As people have mentioned below, you chances of admission do depend on whether or not you'll be applying as a freshman applicant or as a transfer. Assuming you'll be applying as a freshman, having completed your associates degree while in high school will look extremely impressive. I am a little curious whether your community college coursework will be counted on your high school transcript as it often is in the case of dual enrollment programs. If it is, then you have really nothing to worry about at all. (Admissions officers really do care about high school transcripts.) If you'll be submitting two separate transcripts, that's probably totally fine as well, especially given that you have taken so many college courses.
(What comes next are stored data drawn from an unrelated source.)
Values estimated by a neural network for possibly hypothetical materials (not simulated directly)

Within ML-r2SCAN+rVV10, Fm-3m ScAs (100) covered by Fm-3m Ir (111) (remark: this method failed a lab check) is found to have a work per unit area to separate the interface into two free surfaces of 3.02 J/m^2.
Within ML-r2SCAN+rVV10 with HSE06 band edges, a Pm-3m ScPt3 (100) contact to F-43m YbP (110) (remark: this method failed a lab check) is found to have a ΦBn of 0.53 eV.
Within ML-HSE, a Ge substitutional on N (GeN) in SrS2C2N2 (C2/c) (remark: further charges may be stable) is found to have a charge-state transition level (0/-) referenced to the VBM of 2.77 eV.
P21/c Ba2TiO4(001) on I-4 ZnIn2Te4(100) was studied in ML-r2SCAN+rVV10 with HSE06 band edges, where its valence band offset Ev(Ba2TiO4) − Ev(ZnIn2Te4) equals -0.54 eV.
Within ML-r2SCAN with HSE06 band edges, a LaH2 contact on SiGe (001) (remark: this method failed a lab check) is found to have a ΦBn of 0.32 eV.
Within ML-r²SCAN, crystalline AuMo on amorphous Al2O3 (remark: a learned potential made the glass) is found to have a W_sep (unrelaxed) of 1.52 J/m^2.
Within ML-HSE, LiAt·2H2O (P-1) is found to have an estimated energy gap of 4.14 eV.
Fm-3m CaS (100) on I-42d CuAlS2 (110) was studied in ML-r2SCAN+rVV10 with HSE06 band edges, where its valence band offset Ev(CaS) − Ev(CuAlS2) equals -0.78 eV.
Diffusion of interstitial La in MnLa2O4 (I41/acd) (ion charge: 2, path: the easiest) was studied in ML-HSE06 on a learned potential's paths, where its migration barrier equals 1.48 eV.
Within ML-r2SCAN+U and HSE06, RbFe(SO4)2·H2O (P21/m) is found to have a static dielectric constant of 7.0.
CaGeTe2 (P4/mmm) was studied in ML-HSE, where its estimated energy gap equals 0.89 eV.
Within ML-r²SCAN, Ba6Sr4V6O25 (P3) (temperature: 300) is found to have a mean κ_lat at 300 K with no phonon–isotope scattering (r2SCAN phonon BTE) of 0.85 W/mK.
An O self-interstitial (O_i) in In2BeO4 (Pnma) was studied in ML-r2SCAN with HSE06 band edges (remark: further charges may be stable), where its charge-state transition level (+/0) referenced to the VBM equals 1.05 eV.
Within ML-r2SCAN+rVV10, ScPSe4 (P-1) is found to have a mean κ_lat at 300 K with no phonon–isotope scattering (r2SCAN phonon BTE) of 1.89 W/mK.
The (21-30) surface of TaZn5 (P6322) was studied in ML-r2SCAN+rVV10, where its surface energy per unit area equals 1.82 J/m^2.
Within ML-r²SCAN, BiTmBa2O6 (R-3) is found to have a bulk modulus B0 of 129 GPa.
Machine-learning estimates for possibly hypothetical materials (not first-principles results)

formula & symmetry & case & functional & heat of solution from its element [eV] \\
\hline
hexagonal Ru & P6$_3$/mmc & copper dissolved at low concentration & ML-DFT (r2SCAN) & 0.9 \\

Given that you were scoring 5s on AP exams already in your first two years of high school, that you have good extracurriculars, and that you have a perfect GPA despite an extremely rigorous course schedule, I assume that you'd have a very good chance of acceptance at UC Berkeley and Northeastern provided they will let you apply as a freshman applicant. If you have to apply as a transfer, you'll still probably have a decent chance, but things might be a little trickier.

As for the chancing engine, I'd log all of your community college courses as AP-level regardless of whether they were dual enrollment or taken as a full-time college student. They are college-level courses after all! You could also include the associates degree as an "award" on your profile (for the chancing engine at least... for the CommonApp you'll find another way to report that).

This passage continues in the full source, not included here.